In the hysteria following the outbreak of the World War II, the United States government feared that Japanese Americans would commit acts of sabotage against their country. Although no such act was ever committed by a Japanese American, some 120,000 people of Japanese ancestry living in the Western United States were removed from their homes and made to live in internment camps. Of these, almost 80,000 were United States citizens; 40,000 were children. Ruth Asawa was one of these citizen children.
In February 1942, Ruth’s father Umakichi, a 60 year-old farmer who had been living in the United States for forty years, was arrested by FBI agents and taken to a camp in New Mexico. The family did not see him for almost two years. In April, Ruth was sent along with her mother and five siblings to the Santa Anita race track in Arcadia, California, where they lived for five months in two horse stalls. They took only what they could carry. “The stench was horrible,” she recalled. “The smell of horse dung never left the place the entire time we were there.”
Suddenly Ruth did not have to work long hours on the family farm, and she used her free time to draw. Among the internees were animators from the Walt Disney Studios, who taught art in the grandstands of the race track. In September, the Asawa family was sent by train to an internment camp in Rohwer, Arkansas, where Ruth continued to spend most of her free time painting and drawing.
The Rohwer Relocation Center, surrounded by eight watch towers and barbed wire fences, held eight thousand Japanese Americans. It was built next to a swamp of cypress trees.
“There were lines for everything,” Ruth recalled. “I believe half of our time there was spent waiting in line.” The water was hard to get used to. “It smelled like rotten eggs. The only way it was halfway palatable was to boil it and make tea.” The Asawa family lived in a tar-paper barracks in Block 13.
Ruth was fortunate because her period of incarceration lasted only eighteen months. A Quaker organization called the Japanese American Student Relocation Council gave her a scholarship to attend college in Milwaukee, Wisconsin.
In August 1943, she was issued an identification card by the War Relocation Authority that permitted her to travel to Milwaukee. Her high school English teacher from Rohwer, Mrs. William Beasley, drove her to the train station. She told Ruth, “This is a terrible thing my government has done to your people. Don’t look back on your life here. You must go on.” Ruth never returned to visit her family in Rohwer who were released from the camp in November 1945. She did not see her parents again until 1948.

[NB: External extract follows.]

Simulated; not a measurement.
{"series": "Ions by the loss of X from InIX2, in the gas", "what_changes": "the ligand X", "about": "These values are gathered from the members' own records, and the series may have further members that aren't given here. A pair of members is compared in the methods that have both. The methods disagree on it if two put it in opposite orders, each by more than any stated margin, and it's otherwise too close to tell if one is within that margin. Signs are counted likewise. A percentage is null where the mean size is within the margin. Agreement between methods doesn't show that they're right.", "quantities": [{"quantity": "the threshold at 0 K of dissociative attachment, with the electron on what is lost, in eV", "methods_and_checks": ["A threshold is the least energy that an electron has to bring for the parts at rest, with no barrier or resonance calculated, and a negative one means that the step gives out energy. Single points in PySCF, in a triple-zeta basis with diffuse functions (quadruple zeta for CCSD(T)), on ωB97X-D3(BJ) structures, with a shared spin–orbit shift and, unless the value is vertical, zero-point energy. A member may never have been made. Thresholds of attachment aren't checked against measurements."], "members": [{"member": "e⁻ + InH2I → InHI + H⁻ (X = H)", "ωB97M-V": 2.15, "PBE0-D3(BJ)": 2.16, "r²SCAN-D4": 2.07, "B2GP-PLYP-D3(BJ)": 2.25, "CCSD(T)": 2.16}, {"member": "e⁻ + InMe2I → InMeI + CH3⁻ (X = Me)", "ωB97M-V": 2.61, "PBE0-D3(BJ)": 2.59, "r²SCAN-D4": 2.46, "B2GP-PLYP-D3(BJ)": 2.59, "CCSD(T)": 2.57}, {"member": "e⁻ + InF2I → InFI + F⁻ (X = F)", "ωB97M-V": 1.09, "PBE0-D3(BJ)": 1.02, "r²SCAN-D4": 1.06, "B2GP-PLYP-D3(BJ)": 0.99, "CCSD(T)": 1.13}, {"member": "e⁻ + InCl2I → InClI + Cl⁻ (X = Cl)", "ωB97M-V": 0.07, "PBE0-D3(BJ)": 0.04, "r²SCAN-D4": 0.0, "B2GP-PLYP-D3(BJ)": 0.04, "CCSD(T)": 0.11}, {"member": "e⁻ + InBr2I → InBrI + Br⁻ (X = Br)", "ωB97M-V": -0.15, "PBE0-D3(BJ)": -0.17, "r²SCAN-D4": -0.23, "B2GP-PLYP-D3(BJ)": -0.14, "CCSD(T)": -0.13}], "agreement": {"margin": 0.05, "all methods": {"on_each_member's_sign": {"agree": 4, "disagree": 0, "too_close_to_tell": 1}, "on_each_pair's_order": {"agree": 10, "disagree": 0}}, "PBE0-D3(BJ) against ωB97M-V": {"on_each_member's_sign": {"agree": 4, "disagree": 0, "too_close_to_tell": 1}, "on_each_pair's_order": {"agree": 10, "disagree": 0}, "mean_difference": -0.026, "mean_absolute_difference_as_percent_of_the_mean_size": 2.5, "mean_absolute_difference_in_changes_between_members_as_percent_of_their_mean_size": 2.2}, "r²SCAN-D4 against ωB97M-V": {"on_each_member's_sign": {"agree": 4, "disagree": 0, "too_close_to_tell": 1}, "on_each_pair's_order": {"agree": 10, "disagree": 0}, "mean_difference": -0.082, "mean_absolute_difference_as_percent_of_the_mean_size": 6.8, "mean_absolute_difference_in_changes_between_members_as_percent_of_their_mean_size": 3.3}, "B2GP-PLYP-D3(BJ) against ωB97M-V": {"on_each_member's_sign": {"agree": 4, "disagree": 0, "too_close_to_tell": 1}, "on_each_pair's_order": {"agree": 10, "disagree": 0}, "mean_difference": -0.008, "mean_absolute_difference_as_percent_of_the_mean_size": 4.3, "mean_absolute_difference_in_changes_between_members_as_percent_of_their_mean_size": 5.8}, "CCSD(T) against ωB97M-V": {"on_each_member's_sign": {"agree": 5, "disagree": 0}, "on_each_pair's_order": {"agree": 10, "disagree": 0}, "mean_difference": 0.014, "mean_absolute_difference_as_percent_of_the_mean_size": 2.5, "mean_absolute_difference_in_changes_between_members_as_percent_of_their_mean_size": 2.5}}}, {"quantity": "the threshold at 0 K of dissociative ionisation, in eV", "methods_and_checks": ["A threshold is the least energy that an electron has to bring for the parts at rest, with no barrier or resonance calculated, and a negative one means that the step gives out energy. Single points in PySCF, in a triple-zeta basis with diffuse functions (quadruple zeta for CCSD(T)), on ωB97X-D3(BJ) structures, with a shared spin–orbit shift and, unless the value is vertical, zero-point energy. A member may never have been made. The check that follows covers only the members that are marked as within it. On 16 measured thresholds of dissociative ionisation (of halomethanes, three hydrides and three carbonyls), ωB97M-V is off by a mean of 0.25 eV (2.1%), which passes the limit of 3% that was set beforehand, as do its trends."], "members": [{"member": "e⁻ + InH2I → InHI⁺ + H + 2 e⁻ (X = H)", "ωB97M-V": 9.96, "PBE0-D3(BJ)": 9.82, "r²SCAN-D4": 9.91, "B2GP-PLYP-D3(BJ)": 9.78, "CCSD(T)": 9.93}, {"member": "e⁻ + InMe2I → InMeI⁺ + CH3 + 2 e⁻ (X = Me)", "ωB97M-V": 9.32, "PBE0-D3(BJ)": 9.18, "r²SCAN-D4": 9.09, "B2GP-PLYP-D3(BJ)": 9.15, "CCSD(T)": 9.3}, {"member": "e⁻ + InF2I → InFI⁺ + F + 2 e⁻ (X = F)", "ωB97M-V": 12.45, "PBE0-D3(BJ)": 12.3, "r²SCAN-D4": 12.49, "B2GP-PLYP-D3(BJ)": 12.37, "CCSD(T)": 12.51}, {"member": "e⁻ + InCl2I → InClI⁺ + Cl + 2 e⁻ (X = Cl)", "ωB97M-V": 11.37, "PBE0-D3(BJ)": 11.3, "r²SCAN-D4": 11.4, "B2GP-PLYP-D3(BJ)": 11.25, "CCSD(T)": 11.35}, {"member": "e⁻ + InBr2I → InBrI⁺ + Br + 2 e⁻ (X = Br)", "ωB97M-V": 10.67, "PBE0-D3(BJ)": 10.7, "r²SCAN-D4": 10.8, "B2GP-PLYP-D3(BJ)": 10.65, "CCSD(T)": 10.71}], "agreement": {"margin": 0.05, "all methods": {"on_each_member's_sign": {"agree": 5, "disagree": 0}, "on_each_pair's_order": {"agree": 10, "disagree": 0}}, "PBE0-D3(BJ) against ωB97M-V": {"on_each_member's_sign": {"agree": 5, "disagree": 0}, "on_each_pair's_order": {"agree": 10, "disagree": 0}, "mean_difference": -0.094, "mean_absolute_difference_as_percent_of_the_mean_size": 1.0, "mean_absolute_difference_in_changes_between_members_as_percent_of_their_mean_size": 5.6}, "r²SCAN-D4 against ωB97M-V": {"on_each_member's_sign": {"agree": 5, "disagree": 0}, "on_each_pair's_order": {"agree": 10, "disagree": 0}, "mean_difference": -0.016, "mean_absolute_difference_as_percent_of_the_mean_size": 0.9, "mean_absolute_difference_in_changes_between_members_as_percent_of_their_mean_size": 10.6}, "B2GP-PLYP-D3(BJ) against ωB97M-V": {"on_each_member's_sign": {"agree": 5, "disagree": 0}, "on_each_pair's_order": {"agree": 10, "disagree": 0}, "mean_difference": -0.114, "mean_absolute_difference_as_percent_of_the_mean_size": 1.1, "mean_absolute_difference_in_changes_between_members_as_percent_of_their_mean_size": 5.3}, "CCSD(T) against ωB97M-V": {"on_each_member's_sign": {"agree": 5, "disagree": 0}, "on_each_pair's_order": {"agree": 10, "disagree": 0}, "mean_difference": 0.006, "mean_absolute_difference_as_percent_of_the_mean_size": 0.3, "mean_absolute_difference_in_changes_between_members_as_percent_of_their_mean_size": 3.1}}}, {"quantity": "the threshold at 0 K of dissociative attachment, with the electron on what remains, in eV", "methods_and_checks": ["A threshold is the least energy that an electron has to bring for the parts at rest, with no barrier or resonance calculated, and a negative one means that the step gives out energy. Single points in PySCF, in a triple-zeta basis with diffuse functions (quadruple zeta for CCSD(T)), on ωB97X-D3(BJ) structures, with a shared spin–orbit shift and, unless the value is vertical, zero-point energy. A member may never have been made. Thresholds of attachment aren't checked against measurements."], "members": [{"member": "e⁻ + InH2I → InHI⁻ + H (X = H)", "ωB97M-V": 0.58, "PBE0-D3(BJ)": 0.5, "r²SCAN-D4": 0.54, "B2GP-PLYP-D3(BJ)": 0.47, "CCSD(T)": 0.52}, {"member": "e⁻ + InMe2I → InMeI⁻ + CH3 (X = Me)", "ωB97M-V": 0.41, "PBE0-D3(BJ)": 0.38, "r²SCAN-D4": 0.22, "B2GP-PLYP-D3(BJ)": 0.32, "CCSD(T)": 0.33}, {"member": "e⁻ + InF2I → InFI⁻ + F (X = F)", "ωB97M-V": 1.18, "PBE0-D3(BJ)": 1.1, "r²SCAN-D4": 1.23, "B2GP-PLYP-D3(BJ)": 1.1, "CCSD(T)": 1.2}, {"member": "e⁻ + InCl2I → InClI⁻ + Cl (X = Cl)", "ωB97M-V": 0.36, "PBE0-D3(BJ)": 0.36, "r²SCAN-D4": 0.39, "B2GP-PLYP-D3(BJ)": 0.25, "CCSD(T)": 0.3}, {"member": "e⁻ + InBr2I → InBrI⁻ + Br (X = Br)", "ωB97M-V": -0.21, "PBE0-D3(BJ)": -0.11, "r²SCAN-D4": -0.08, "B2GP-PLYP-D3(BJ)": -0.2, "CCSD(T)": -0.21}], "agreement": {"margin": 0.05, "all methods": {"on_each_member's_sign": {"agree": 5, "disagree": 0}, "on_each_pair's_order": {"agree": 9, "disagree": 1}}, "PBE0-D3(BJ) against ωB97M-V": {"on_each_member's_sign": {"agree": 5, "disagree": 0}, "on_each_pair's_order": {"agree": 9, "disagree": 0, "too_close_to_tell": 1}, "mean_difference": -0.018, "mean_absolute_difference_as_percent_of_the_mean_size": 10.6, "mean_absolute_difference_in_changes_between_members_as_percent_of_their_mean_size": 14.7}, "r²SCAN-D4 against ωB97M-V": {"on_each_member's_sign": {"agree": 5, "disagree": 0}, "on_each_pair's_order": {"agree": 9, "disagree": 0, "too_close_to_tell": 1}, "mean_difference": -0.004, "mean_absolute_difference_as_percent_of_the_mean_size": 16.1, "mean_absolute_difference_in_changes_between_members_as_percent_of_their_mean_size": 24.3}, "B2GP-PLYP-D3(BJ) against ωB97M-V": {"on_each_member's_sign": {"agree": 5, "disagree": 0}, "on_each_pair's_order": {"agree": 9, "disagree": 0, "too_close_to_tell": 1}, "mean_difference": -0.076, "mean_absolute_difference_as_percent_of_the_mean_size": 14.6, "mean_absolute_difference_in_changes_between_members_as_percent_of_their_mean_size": 9.0}, "CCSD(T) against ωB97M-V": {"on_each_member's_sign": {"agree": 5, "disagree": 0}, "on_each_pair's_order": {"agree": 9, "disagree": 0, "too_close_to_tell": 1}, "mean_difference": -0.036, "mean_absolute_difference_as_percent_of_the_mean_size": 8.0, "mean_absolute_difference_in_changes_between_members_as_percent_of_their_mean_size": 8.7}}}]}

For many Japanese Americans, the upheaval of losing everything, most importantly their right to freedom and a private, family life, caused irreparable harm. For Ruth, the internment was the first step on a journey to a world of art that profoundly changed who she was and what she thought was possible in life. In 1994, when she was 68 years old, she reflected on the experience:
“I hold no hostilities for what happened; I blame no one. Sometimes good comes through adversity. I would not be who I am today had it not been for the Internment, and I like who I am.”